A theme that runs through interviews with former Carlesimo assistants - Brown; Rod Baker, a former UC-Irvine head coach now assisting at Cincinnati; Chris Hamburger, head coach at Kean College of New Jersey; and John Carroll, a Boston Celtic assistant - is that Carlesimo believes there is an integrity that comes with being a basketball coach.

They are putting together pieces of the Sprewell-Carlesimo incident from afar and have many of the same questions and concerns.

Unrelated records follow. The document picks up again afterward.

Computed values

Within DD-RSH-CAM, a Cr interstitial defect (Cr_i) in monoclinic tetraboron carbide (space group Cm) (remark: a lower state may be missing; a charge may not be stable; a further charge may be stable; this method missed its lab check) is found to have a highest stable charge of 3 e and a lowest stable charge of -3 e.
H2O2 oxidation of the Ge–Ge linkage of GeH(OH)2-GeH3 (a molecular model of germanium) in water (3 further explicit waters, etchant at 1 mol/L, multistep oxidation) was studied in ωB97M-V/C-PCM//B3LYP-D4 (remark: this method missed its lab check; a lower path may exist; ωB97M-V's barriers for Ge and SiGe are far above those from measured etch rates), where its Gibbs energy barrier at 25 °C (largest rise from the reactants or any minimum reached first) equals 130.5 kJ/mol and its log10 of the Eyring rate per bond in s⁻¹ (25 °C, 1 mol/L of etchant) equals -10.1.
the gas-phase dissociative ionization e⁻ + Hdmae → (CH3)2NCHCH2OH + H⁺ + 2 e⁻ (parent molecule: 2-dimethylaminoethanol) was studied in CCSD(T)//ωB97X-D3(BJ), where its thermochemical threshold energy at 0 K equals 17.52 eV.
Within RPBE//r²SCAN+rVV10, the etch step (*Ge)2GeF2 + HF(g) → (*Ge)GeF3 + *GeH (HF breaking the Ge-Ge back bond; once the site has reacted with 1 F2) on Si0.5Ge0.5(100) 2×1 with a single F bonded to each dimer atom (1.22 nm² cell) (remark: not checked against measurements; one random arrangement of the alloy) is found to have an adsorption energy before reaction (negative if bound) of -0.05 eV and a reaction energy (from the separated reactants to the product) of 0.34 eV.
A C atom (bonded to 3 H and O) of gaseous 1-methoxy-2-methyl-2-propanol (Hmmp) (isolated molecule) was studied in r²SCAN+rVV10, where its shortest bond length C-H equals 1.09 Å, its longest bond length C-H equals 1.10 Å and its bond length C-O equals 1.41 Å.
The vacancy-Mg pair (V_Al–Mg_Al) in sapphire (aluminum(III) oxide) (charge -1, spin 1/2, about C1 symmetry, nucleus: Al with 6 O at 1.82 to 1.99 Å, 1.92 Å from the atom with the most spin) was studied in HSE (remark: the ground state is unsure; the isotropic part lacks core polarization), where its isotropic ²⁷Al hyperfine coupling a equals -23.7 MHz and its axial ²⁷Al hyperfine coupling b (A∥ = a + 2b) equals 1.15 MHz.
An O atom (bonded to 1 In, 1 Ga and 2 Zn; 3.27 Å from the defect) at an O vacancy holding one H (charge -1; as H on metal; the missing O was bonded to 2 Ga and 2 Zn; nearest metals Zn at 2.0 Å, Ga at 2.0 Å, Zn at 2.0 Å, Ga at 2.4 Å and Zn at 3.3 Å) in glassy InGaZnO4 was studied in r²SCAN (remark: not checked against measurements; a learned potential made the glass; metals trap two of the electrons, and in HSE06 such forms are almost never as stable as charge +1; without the cell's charged background, about 0.2 eV higher per unit of positive charge; with the core hole its sign may differ), where its initial-state O 1s binding-energy shift (relative to its element's mean in the defect-free film) equals 0.33 eV and its initial-state O 1s binding-energy shift (relative to the same atom without the defect) equals -0.25 eV.
Si-Si bond cleavage in Si(OH)3-SiH3 (a cluster model of silicon) by NH2O⁻ in aqueous solution (3 further explicit waters, etchant at 1 mol/L, associative path) was studied in LC-ωPBE-D3(BJ)/SMD//B3LYP-D4 (remark: this method missed its lab check; the change with temperature is unreliable; B3LYP-D4 and ωB97M-V disagree, so the saddle may be misplaced), where its log10 of the Eyring rate per bond in s⁻¹ (80 °C, 1 mol/L of etchant) equals 4.6.
Within LAK ΔSCF on r²SCAN geometries, a Zn atom (neighbours O at 1.93, 2.03, 2.31 and 2.31 Å; H at 1.61 Å; nearest metal In at 3.16 Å; 1.61 Å from the defect) at an O vacancy holding one H (charge -1; as H on metal; the missing O was bonded to 3 In and 1 Zn; nearest metals In at 1.9 Å, In at 2.2 Å, In at 2.2 Å, In at 2.4 Å and Zn at 2.9 Å) in amorphous mixed oxide of indium, gallium and zinc in the atomic proportions 4:2:3 (remark: not checked against measurements; a learned potential made the glass; it may ionize in a larger cell; metals trap two of the electrons, and in HSE06 such forms are almost never as stable as charge +1; without the cell's charged background, about 0.2 eV higher per unit of positive charge) is found to have a core-level Zn 2p binding-energy shift (relative to its element's mean in the defect-free film) of -0.32 eV.
Ge on C's site in 4H-SiC (space group P63mc) (4H polytype, hexagonal (h) C site, neutral, 1e20 defects/cm³) was studied in HSE06 (partly with r²SCAN force constants) + T-matrix and Boltzmann transport (remark: the same calculation in r2SCAN missed its lab check), where its mean phonon-defect scattering rate (2 THz) equals 0.54 ns⁻¹, its mean phonon-defect scattering rate (3 THz) equals 4.2 ns⁻¹, its mean phonon-defect scattering rate (4 THz) equals 32 ns⁻¹, its mean phonon-defect scattering rate (6 THz) equals 240 ns⁻¹, its mean phonon-defect scattering rate (8 THz) equals 100 ns⁻¹ and its mean phonon-defect scattering rate (12 THz) equals 95 ns⁻¹.
the surface reaction AlH3(N(CH3)3)(ads) → AlH3(ads) + N(CH3)3(ads) on Al3Ti(110) with Al termination was studied in optB88-vdW//rev-vdW-DF2 (remark: the same calculation in rev-vdW-DF2 missed its lab check), where its activation barrier from the adsorbed reactant equals 0.54 eV and its energy of the transition state relative to the gas-phase reactant equals -0.84 eV.
(2,4-dimethylpentadienyl)(ethylcyclopentadienyl)ruthenium adsorbed on Ru(0001), with a quarter layer of O in hcp hollows (2×2) (coverage 0.99 per nm², intact) was studied in r²SCAN+rVV10, where its shortest bond from adsorbate C to surface Ru equals 2.31 Å, its largest change in Ru-C bond length on adsorption equals 0.164 Å, its largest change in C-H bond length on adsorption equals 0.031 Å and its largest change in C-C bond length on adsorption equals 0.015 Å.
Within r²SCAN+rVV10, the reaction Si-H* + aniline → Si-NHPh* + H2 on Si(100)-(2×1) surface with one OH and one H per dimer and all OH groups aligned on one side of the row (1.18 nm² cell) is found to have a H-H distance at the transition state (a bond that the reaction forms) of 1.66 Å, a N-Si distance at the transition state (a bond that the reaction forms) of 1.94 Å, a Si-H distance at the transition state (a bond that the reaction breaks) of 2.38 Å, a N-H distance at the transition state (a bond that the reaction breaks) of 1.04 Å and a lower bound on the transition state's imaginary frequency of 393 cm-1.
Within r²SCAN ΔSCF on r²SCAN+rVV10 geometries, a C atom (in C7H9Ru; bonded to 3 C and Ru) of the adsorbed product of the step O-H* + Ru(EtCp)(dmpd) → O-Ru(EtCp)* + Hdmpd (dmpd = 2,4-dimethylpentadienyl) on α-cristobalite SiO2(101) with 4.9 single silanols per nm² (coverage 0.61 per nm²) (remark: not checked against measurements; the product may have lower forms) is found to have a core-level C 1s binding-energy shift (relative to C bonded to 3 C and Ru in gaseous Ru(EtCp)(dmpd), 1.42, 1.43, 1.50 and 2.23 Å from its heavy neighbours) of 0.48 eV, an initial-state part of the C 1s shift (relative to C bonded to 3 C and Ru in gaseous Ru(EtCp)(dmpd), 1.42, 1.43, 1.50 and 2.23 Å from its heavy neighbours) of 0.76 eV and a final-state (screening) part of the C 1s shift (relative to C bonded to 3 C and Ru in gaseous Ru(EtCp)(dmpd), 1.42, 1.43, 1.50 and 2.23 Å from its heavy neighbours) of -0.28 eV.
Within LAK, hexagonal Ca2Ni12As7 (space group P-6) (r2SCAN structure) is found to have a mean Fermi velocity of 2.44 ×10⁵ m/s.
Within DD-r²SCAN, substitutional Sb on the N site (Sb_N) in α-gallium mononitride (net spin 1 μB at charge +3 and 2 μB at charge +2) (remark: the spin is unsure) is found to have a transition level above valence band (+3/+2) of 0.30 eV and a transition level below conduction band (+3/+2) of 3.39 eV.
the reaction Rh(CH2CHCHCH2)(Cp)* → Rh(cyclo[CCHCHCHCH])(CH2CHCHCH2)* + H* on Rh(211) was studied in rev-vdW-DF2, where its C-H distance in the transition state (breaking bond) equals 1.64 Å, its magnitude of the transition state's imaginary frequency (rigid slab) equals 800 cm-1, its net Bader charge on the adsorbate in the transition state equals -0.28 e and its zero-point correction to the forward barrier equals -0.12 eV.
gaseous IrOBr3 (name: tribromooxoiridium) was studied in ωB97X-D3(BJ), where its Hirshfeld charge on the Ir atom equals 0.42 e, its Hirshfeld charge on the O atom equals -0.19 e and its Hirshfeld charge on each Br atom equals -0.08 e.
An ordered monolayer of the amine C6H7N (R-NH2 → RNH2*, R = phenyl) on bare anatase TiO2(101) (3.45 molecules per nm², 2 per cell) was studied in rev-vdW-DF2 (remark: this kind of calculation missed its lab check), where its monolayer thickness (from the uncoated surface's top atom to the molecules', not counting H) equals 4.1 Å.
Within rev-vdW-DF2, CH3C(C)O(ads) on Ir(111) (remark: this method missed its lab check) is found to have a formation energy (against CH4(g), H2O(g) and H2(g)) of 2.83 eV.
Substitutional Co (Co_C) in cubic diamond (carbon) (charge +1) was studied in r²SCAN, where its displacement of Co from the lattice site equals 0.01 Å.
Within r²SCAN on r²SCAN+rVV10 geometries, reacted CF3COOH (split into C2F3O2 (on Si) and H (on N)) on amorphous Si3N4 with 4.3 NH2 and 4.3 NH per nm² (coverage 0.86 per nm²) (remark: one small patch, and a learned potential made the glass; the surface is metastable, as it has a lower form; other products may be lower) is found to have a shift of the vacuum level by the adsorbate (relative to the adsorbate-free surface) of 0.69 eV.
A hydroxyl's O at interstitial H (charge +1) in amorphous mixed oxide of indium, gallium and zinc in the atomic proportions 2:2:1 was studied in r²SCAN (remark: such values missed their lab check; a learned potential made the glass; some sites include a lasting rearrangement of the glass), where its size of the quadrupole coupling C_Q of ¹⁷O (mean over the 3 sites where it's bonded to 2 In and 1 Ga) equals 5.73 MHz, its size of the quadrupole coupling C_Q of ¹⁷O (mean over the 4 sites where it's bonded to 2 In and 1 Zn) equals 5.41 MHz, its size of the quadrupole coupling C_Q of ¹⁷O (mean over the 3 sites where it's bonded to 3 In) equals 4.26 MHz, its size of the quadrupole coupling C_Q of ¹⁷O (mean over the 5 sites where it's bonded to 1 In and 1 Ga) equals 5.55 MHz, its size of the quadrupole coupling C_Q of ¹⁷O (mean over the 4 sites where it's bonded to 1 In, 1 Ga and 1 Zn) equals 5.62 MHz and its size of the quadrupole coupling C_Q of ¹⁷O (mean over the 3 sites where it's bonded to 1 In and 1 Zn) equals 6.14 MHz.
Within r²SCAN+rVV10, a short-circuited thin-film capacitor of (001)-oriented P4mm PbTiO3 contacted by the SrO planes of two SrRuO3(001) electrodes (17 cation planes thick, ending in TiO2, cubic perovskite SrRuO3 strained to fit the film, abrupt single-domain model, at the interface that the polarization points toward) (remark: not checked against measurements) is found to have a distance from the film's outermost cations to the electrode's first plane of 1.93 Å, a buckling of the electrode's first plane of 0.20 Å, a Bader charge of the nearer half of the electrode of 0.33 e/nm², a mean Bader charge of the film's outermost O of -1.29 e and a greatest height of the film's O beyond its outermost cations of -0.13 Å.
interstitial H in amorphous Ga-Zn oxide (Ga:Zn = 1:1) (162-atom sample no. 3) was studied in HSE06 (relaxed in HSE06) + transition-state theory with r²SCAN prefactors (remark: a learned potential made the glass; the activation energy is too high, to judge by measurements; the highest saddle's energy is only estimated), where its activation energy of the defect's diffusivity (charge +1, 100 to 400 °C) equals 1.32 eV and its log10 of the diffusivity's Arrhenius prefactor in cm²/s (charge +1, 100 to 400 °C) equals -0.4.
the electron-induced dipolar dissociation of gaseous AlH(SiH3) into H⁻ and Al(SiH3)⁺ was studied in r²SCAN-D4//ωB97X-D3(BJ) (remark: not checked against measurements), where its thermochemical threshold energy at 0 K equals 8.97 eV.
Within GGA-PBEsol, a single Mo adatom on one pseudomorphic layer of Co grown on Cu(100) (remark: the same calculation in r2SCAN+rVV10 missed its lab check on metal adatoms; the adatom is metastable, as it's lower once it enters or rearranges the surface; the added element's arrangement is assumed) is found to have an adsorption energy from the free atom (negative if bound) of -6.040 eV.
A C atom (in C11H22HfN3; bonded to H and 2 C) of reacted HfCp(NMe2)3 (split into C11H22HfN3 (on Al and Ru) and H (on Ru)) on bare RuAl (110) substrate (coverage 1.00 per nm²) was studied in RPBE ΔSCF on r²SCAN+rVV10 geometries (remark: not checked against measurements; other products may be lower), where its core-level C 1s binding-energy shift (relative to C bonded to H, 2 C and Hf in gaseous HfCp(NMe2)3, after adding the adsorbate-free surface's work function) equals -1.46 eV.
the gas-phase reaction Zr(CH2SiMe3)Cl3 → ZrCl3 + CH2SiMe3 was studied in PBE0-D3(BJ) (remark: not checked against measurements), where its bond dissociation enthalpy at 298 K equals 305.0 kJ/mol and its reaction entropy at 298 K and 1 bar equals 192 J/(mol K).
an adatom of aluminum on the Al–Ru-terminated (112) facet of Ru2Al3 in the Os2Al3 structure (ideal cut, lowest-energy termination) was studied in r²SCAN (remark: this method missed its lab check on pure metals' adatoms; a lower path may exist; uses lower magnetic states in which it wasn't relaxed; this ideal face wouldn't be stable in equilibrium), where its migration barrier (across [-110]) equals 1.71 eV.
A Ni interstitial (Ni_i) in orthorhombic Ni5Al3 (space group Cmmm) (with the a axis shorter than b) was studied in RPBE + transition-state theory with r²SCAN vibrations (remark: the same calculation in r2SCAN missed its lab check on diffusion in compounds), where its log10 of the defect's own diffusion coefficient in cm²/s at 300 °C (along b) equals -5.6.
Within one-shot HSE06 on r²SCAN+rVV10 orbitals and geometries, a polar o-phase (Pca21) Hf0.5Zr0.5O2 (001) film with 6 layers of metal ions and vacuum on both sides (polar axis c, Hf and Zr in alternate planes, 1×2 cell, with 1 × (F⁻ added on the positive face and O replaced by F on the negative face) per 53 Å² cell) (remark: not checked against measurements; the k-mesh can miss a band edge) is found to have an ionisation energy (polarization's positive face) of 8.43 eV, an ionisation energy (polarization's negative face) of 8.52 eV, an electron affinity (polarization's positive face) of 3.69 eV, an electron affinity (polarization's negative face) of 3.78 eV and a calculated band gap (counting any surface states) of 4.74 eV.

Most are questions that Carlesimo and Sprewell have been unwilling to answer because of pending litigation.

They wonder why Carlesimo and his coaching style seem to be on trial, though even Carlesimo concedes "that was inevitable."

"I never thought high-intensity was a minus," Baker said.

They have read that Carlesimo provoked Sprewell during practice by telling him to put some zip on his passes. A lot of lazy passes probably were made by a bad Warrior team, they figure, tailing away from outstretched hands and leading to turnovers.

"That's probably happened 100 times for them," Hamburger said.

They say they have noticed Carlesimo's adjustment to the NBA and that he is a much easier-going version of who he was at Seton Hall.

Carroll even wondered aloud if, by definition, Carlesimo could be called a screamer.

"Yell and scream, to me, is like Bob Knight," Carroll said. "There's a difference between a guy who yells and screams and a guy who picks his spots. Would (Carlesimo) yell and scream at a player who was late to practice 45 times? Wouldn't you?

"There's a method behind his madness. He's not a madman."

He `coaches with passion'

Former Seton Hall players Gaze and Danny Hurley said they thought Carlesimo's temperament was best-suited for the college game.

"He's definitely a yeller," said Hurley, a Rutgers assistant. "(But) I don't think there was ever even an incident of a guy talking back (at Seton Hall). He would throw Terry Dehere or Jerry Walker out of practice now and then, but I don't remember anyone ever talking back."

Hurley also recalls times when Carlesimo would be moved to tears by a performance and credits Carlesimo for helping him through his junior season, when Hurley took a leave of absence from the team after his brother Bobby's automobile accident.

Gaze also came to appreciate Carlesimo.

"My initial perception of P.J. certainly changed, from someone who is emotional and sometimes abusive to someone who coached with a passion," Gaze said. "When all is said and done, outside of my family, nobody cared for me more than he did."